No matter how you slice it, $300 for a 12-inch Android tablet from a major brand is quite competitive.

Software skin

I was pleasantly surprised to find that Lenovo's first-party Android skin has been completely overhauled. It's not amazing, but at least it's no longer an iPad ripoff.

Battery life

The large laptop-style body lets the A12 house a relatively huge 10,500mAh battery.

Body

The slim body panels are all aluminum.

THE NOT SO GOOD

Keyboard

There's no getting around this: the digital keyboard in this Yoga design is awful. It's worse than any on-screen keyboard, completely defeating the purpose of the laptop-style form factor.

Corners cut

Low-res screen. No watchband-style Yoga hinge. No stylus or digital pad functionality. No 5GHz Wi-Fi, for cryin' out loud. I get that this is a budget tablet, but it feels like something out of 2012.

Android 6.0

One of the big selling points of the A12 is that it can run multiple app windows on screen at once. Which, you know, Android 7.0 was doing six months ago. When it came out.

Ergonomics

Odd, completely unhelpful choices were made for the simple operation of this thing. A recessed power button in between two volume buttons? Ugh.

Design

The A12 is, basically, an Android-powered laptop. Technically it's a convertible, since the screen can fold back on itself and form a more conventional slate, but if what you want is a tablet without a giant and permanent keyboard-slash-kickstand attachment, there are easier ways to get it. And so this brings us to:

Bad idea #1: An Android-powered laptop.

Now, one might be forgiven for thinking there's a certain charm and novelty to running Android in a laptop form factor. It's been done before, from tiny whitebox Chinese resellers to (arguably) Samsung and Google with their elaborate and expensive custom-made keyboard docks for the Galaxy Tab S and Nexus/Pixel tablets, respectively. But you'd have to strain pretty hard to make an argument for Android as a laptop OS versus something like Windows, or even Chrome, which incidentally can already run Android apps on most new machines. There's simply no reason to go in this direction - even Lenovo already makes both a Windows-powered version of this very design (which is far more capable thanks to differences in hardware, see below), and Chromebooks with fold-back touchscreens that run Android apps. Why? Why does this thing exist?

On to the second most distinctive feature of the A12: the "Halo" keyboard. And let's just get right to it:

Bad idea #2: A touch-only keyboard.

The Halo keyboard is fully touch-enabled, with no physical feedback except the vibration motors. It is awful. In every way, shape, and form, it is both a terrible idea and a poor execution.

Have you ever tried out typing on one of those laser keyboards, where your fingers tap on an illuminated grid on an otherwise flat desktop? Or one of those glass keyboards that look like they've been stolen from a Star Trek set, but still manage to feel like you're banging your fingers on, well, glass? The Halo keyboard has exactly the same problems: a rigid, inflexible typing surface, no tactile feedback, no way to feel out the differences in the keys. There isn't even a sticker or ridge on the surface so that you can feel the borders of the keyboard - those little indents on the F and J keys aren't actually indented. I tried to type this review on the A12, just for the sake of experience, and gave up after 30 minutes and five paragraphs full of typos and errors.

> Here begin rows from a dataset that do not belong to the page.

WC run on hcp Ru (No. 194), substitutional vanadium, 6.25% V substitution finished: N(E) within ~0.4 eV of E_F = 0.826 states/eV per atom
r2SCAN+SOC run on trigonal Ca3PdGa3Ge2 (No. 157), Al substituting for Ge (Al_Ge), substitution level 1/6 finished: N(E) within ~0.4 eV of E_F = 0.359 states/eV per atom
rev-vdW-DF2 run on tetragonal CaLa2Zn (No. 123) finished: N(E) within ~0.4 eV of E_F = 1.203 states/eV per atom
r2SCAN+rVV10 run on orthorhombic PtPd14Cu (No. 38), neutral Pt antisite on the Pd site (Pt_Pd) (site 1 of 7), calculated in a cell of 48 atoms finished: N(E) within ~0.4 eV of E_F = 1.548 states/eV per atom
DFT-PBEsol run on orthorhombic BaCo2S3 (No. 63), As substituting for S (As_S) (4-fold site), substitution level 1/12 finished: N(E) within ~0.4 eV of E_F = 0.747 states/eV per atom, spin polarization near the Fermi level = 4.83 %, net spin magnetisation per cell = 6.919 μ_B, largest local magnetic moment (spin contribution) = 0.753 μ_B
LAK run on epsilon-Ti2N finished: N(E) within ~0.4 eV of E_F = 0.451 states/eV per atom
optB88-vdW run on beta-Cr2N (P-31m), Ti substituting for Cr, 1 in 18 finished: N(E) within ~0.4 eV of E_F = 1.076 states/eV per atom
GFN1-xTB (tight binding) run on ReMo₃S₄Se₄ (Imm2), neutral rhenium antisite on the selenium site (next to 3 Mo), 24-atom simulation cell (remark: doubtful: it relaxed to a cell whose proportions differ from the given one's by over 8%) finished: N(E) within ~0.4 eV of E_F = 0.560 states/eV per atom
DFT-HSE06 run on orthorhombic CuFeCoSn2 (No. 51) finished: N(E) within ~0.4 eV of E_F = 0.335 states/eV per atom, spin polarization near the Fermi level = -18.29 %, largest local magnetic moment (spin contribution) = 3.123 μ_B
AM05 run on monoclinic VMoSiGe3 (No. 8) finished: N(E) within ~0.4 eV of E_F = 0.355 states/eV per atom
WC run on orthorhombic TiB (No. 62), Pb substituting for Ti (Pb_Ti), 25% Pb substitution finished: N(E) within ~0.4 eV of E_F = 0.374 states/eV per atom
DFT-PBEsol run on tetragonal Pt2CuGa (No. 123), Au substituting for Pt (Au_Pt), 12.5% Au substitution finished: N(E) within ~0.4 eV of E_F = 0.212 states/eV per atom
DFT-HSE06 run on rhombohedral Ca2Pd3Ga (No. 166), neutral vacant Ga site (Va_Ga), calculated in a cell of 24 atoms finished: N(E) within ~0.4 eV of E_F = 0.298 states/eV per atom
DFT-PBEsol run on Heusler Co2MnGa (Fm-3m), Hf substituting for Mn, 25% Hf finished: N(E) within ~0.4 eV of E_F = 0.573 states/eV per atom, spin polarization near the Fermi level = 57.82 %, net spin magnetisation per cell = 13.18 μ_B, largest local magnetic moment (spin contribution) = 2.778 μ_B
DFT-PBEsol run on Si4GeSn3 (Cm) finished: N(E) within ~0.4 eV of E_F = 0.119 states/eV per atom
DFT-r2SCAN run on tetragonal Fe2Pd9Bi (No. 123), Au substituting for Pd (Au_Pd) (site 2 of 4), substitution level 1/18 finished: N(E) within ~0.4 eV of E_F = 0.664 states/eV per atom, spin polarization near the Fermi level = -47.16 %, net spin magnetisation per cell = 18.15 μ_B, largest local magnetic moment (spin contribution) = 3.556 μ_B
GFN1-xTB (tight binding) run on orthorhombic TaNb2MoS8 (No. 25), neutral native Nb interstitial (Nb_i), calculated in a cell of 24 atoms finished: N(E) within ~0.4 eV of E_F = 0.664 states/eV per atom
DFT-PBEsol run on TiTa2VSi8 (C2), neutral Si vacancy (next to 2 Si, 4 Ta and 2 Ti), 36-atom cell finished: N(E) within ~0.4 eV of E_F = 0.424 states/eV per atom
DFT-r2SCAN run on Co4Ni3Cu3 (P3m1), Pt substituting for Ni (site 1 of 3), 16.7% Pt finished: N(E) within ~0.4 eV of E_F = 0.805 states/eV per atom, spin polarization near the Fermi level = -62.91 %, net spin magnetisation per cell = 17.61 μ_B, largest local magnetic moment (spin contribution) = 1.987 μ_B
rVV10 run on HfZr2NbTe8 (P-1), neutral Te-on-Zr antisite, 24-atom cell finished: N(E) within ~0.4 eV of E_F = 0.448 states/eV per atom
HSE06+D3(BJ) run on triclinic AuSb2F12 (No. 2), neutral vacant F site (Va_F) (site 2 of 6), calculated in a cell of 30 atoms (remark: doubtful: a label or description may not fit the structure that was computed) finished: N(E) within ~0.4 eV of E_F = 0.183 states/eV per atom
optB88-vdW run on triclinic Ag2SnAsSe4 (No. 1) (remark: doubtful: the cell's symmetry or starting geometry may have kept it from a lower structure) finished: N(E) within ~0.4 eV of E_F = 0.390 states/eV per atom
r2SCAN+SOC run on trigonal Hf3Fe2In3 (No. 157), Ga substituting for In (Ga_In), substitution level 1/9 finished: N(E) within ~0.4 eV of E_F = 0.700 states/eV per atom
DFT-PBEsol run on quadruple perovskite SrFe4Cu3O12 (Im-3), Ag substituting for Cu, 1 in 6 finished: N(E) within ~0.4 eV of E_F = 0.505 states/eV per atom, spin polarization near the Fermi level = -19.64 %, net spin magnetisation per cell = 20.11 μ_B, largest local magnetic moment (spin contribution) = 2.208 μ_B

This all-flat surface might have been more practical, and perhaps it is on the more expensive Yoga Book models. In those 10-inch designs, the keyboard area doubles as both a gigantic touchpad (only the laptop-style "mouse area" box on the A12 can do that) and a graphics tablet, like a Wacom pad permanently affixed to the screen. This makes sense, especially with the included digital stylus - a niche sense, almost exclusively for digital artists, but sense. Here on the A12, the keyboard doubles as nothing but a fold-back stand for the screen and a place to stick a big battery. There is no stylus. There is, in fact, no point. Lenovo could have saved a few bucks, added a few millimeters, and put in a real keyboard with keys, and made this thing so, so much more useful.

This is the only reason you might want a touch keyboard, and the A12 doesn't do it.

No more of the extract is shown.